Anyone who has ever seen an episode of Law and Order or almost any crime drama on American television can probably recite a suspect's “Miranda rights” by heart. You know - the right to remain silent, the right to an attorney, etc. But what most people don’t know is that these rights had their roots in the compelling case of a young Chinese man accused of murdering three of his countrymen in Washington, DC in 1919.

The nation's capital had never seen anything quite like it: three foreign diplomats with no known enemies assassinated in the city's tony Kalorama neighborhood, and no obvious motive or leads. The Washington police were baffled. But once they zeroed in on a suspect, they held him incommunicado without formal arrest for more than a week until they had browbeaten him into a confession.

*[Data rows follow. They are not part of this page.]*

With LDA, we obtain for a (110)-oriented surface of Pt$_2$Pd (I4/mmm) (9.8 Å thick) a density of states within about 0.2 eV of the Fermi level of 1.862 states/eV per atom.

PET-OMat-S (machine-learned potential) run on tetragonal UPt₂Ge₂ [P4/nmm, tetragonal] finished: mean atomic volume = 19 Å³/atom
PBEsol run on tetragonal In₂GaPBi₂ [I4̄m2, tetragonal] finished: mean atomic volume = 31 Å³/atom
PBEsol run on hexagonal Co₅Si [P6̄2m, hexagonal] finished: mean atomic volume = 10 Å³/atom
EAM (force field) run on orthorhombic FeNi₅ [Pmmm, orthorhombic] finished: mean atomic volume = 11 Å³/atom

According to DFT-HSE06, TiCdNa2F8 (Cmmm, No. 65) has a computed minimum direct energy gap of 5.60 eV and a computed band-gap energy (incl. SOC) of 5.49 eV.
At the DFT-HSE06 level, LaSrLiF6 (P3, No. 143) shows a computed minimum direct energy gap of 9.73 eV and a computed band-gap energy (incl. SOC) of 9.66 eV.
At the DFT-HSE06 level, C11H10N2 (P-1) shows a computed minimum direct energy gap of 4.37 eV and a computed band-gap energy (incl. SOC) of 4.37 eV.
At the DFT-HSE06 level, ULaRbS4 (Imma, No. 74) shows a computed minimum direct energy gap of 2.57 eV.
According to DFT-r2SCAN, Na6SeO6 (R-3, No. 148) has a computed minimum direct energy gap of 2.03 eV.
At the DFT-r2SCAN level, RhCuS2 (R-3m, No. 166) shows a computed minimum direct energy gap of 1.23 eV.
At the DFT-HSE06 level, H5IO6 (P21/c) shows a computed minimum direct energy gap of 4.75 eV, a computed band-gap energy (incl. SOC) of 4.69 eV and a computed minimum vertical band gap in the presence of SOC of 4.76 eV.
At the DFT-HSE06 level, C13H21BrN2O (P-1) shows a computed minimum direct energy gap of 4.67 eV and a computed band-gap energy (incl. SOC) of 4.56 eV.
According to GW (G₀W₀@r2SCAN), SrSnS3 (Pnma) has a computed minimum direct energy gap of 2.13 eV, a VBM quasiparticle weight Z of 0.75, a QP renormalization factor Z_CBM of 0.78, a computed band-gap energy (incl. SOC) of 1.84 eV and a computed minimum vertical band gap in the presence of SOC of 2.13 eV.
At the DFT-HSE06 level, C6H20CuNiO16 (P-1, No. 2) shows a computed minimum direct energy gap of 4.74 eV.
According to DFT-HSE06, SnCrInF6 (P3m1, No. 156) has a computed minimum direct energy gap of 3.50 eV and a computed band-gap energy (incl. SOC) of 3.48 eV.
At the DFT-r2SCAN level, IrMnLiO6 (C2, No. 5) shows a computed minimum direct energy gap of 0.23 eV and a computed band-gap energy (incl. SOC) of 0.00 eV.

Part murder mystery, part courtroom drama and part landmark legal case, this award-winning book tells the forgotten story of a young man’s abuse by the police and his arduous, seven-year journey through the legal system that drew in Warren G. Harding, William Howard Taft, Oliver Wendell Holmes, John W. Davis and even J. Edgar Hoover. It culminated in a landmark Supreme Court ruling penned by Justice Louis Brandeis that set the stage for Miranda v. Arizona many years later.

Today, when the treatment of suspects between arrest and trial remains controversial, when bias against immigrants and minorities in law enforcement continues to deny them their rights and when protecting individuals against compulsory self-incrimination is still an uphill battle, this century-old legal spellbinder contains important lessons for our time.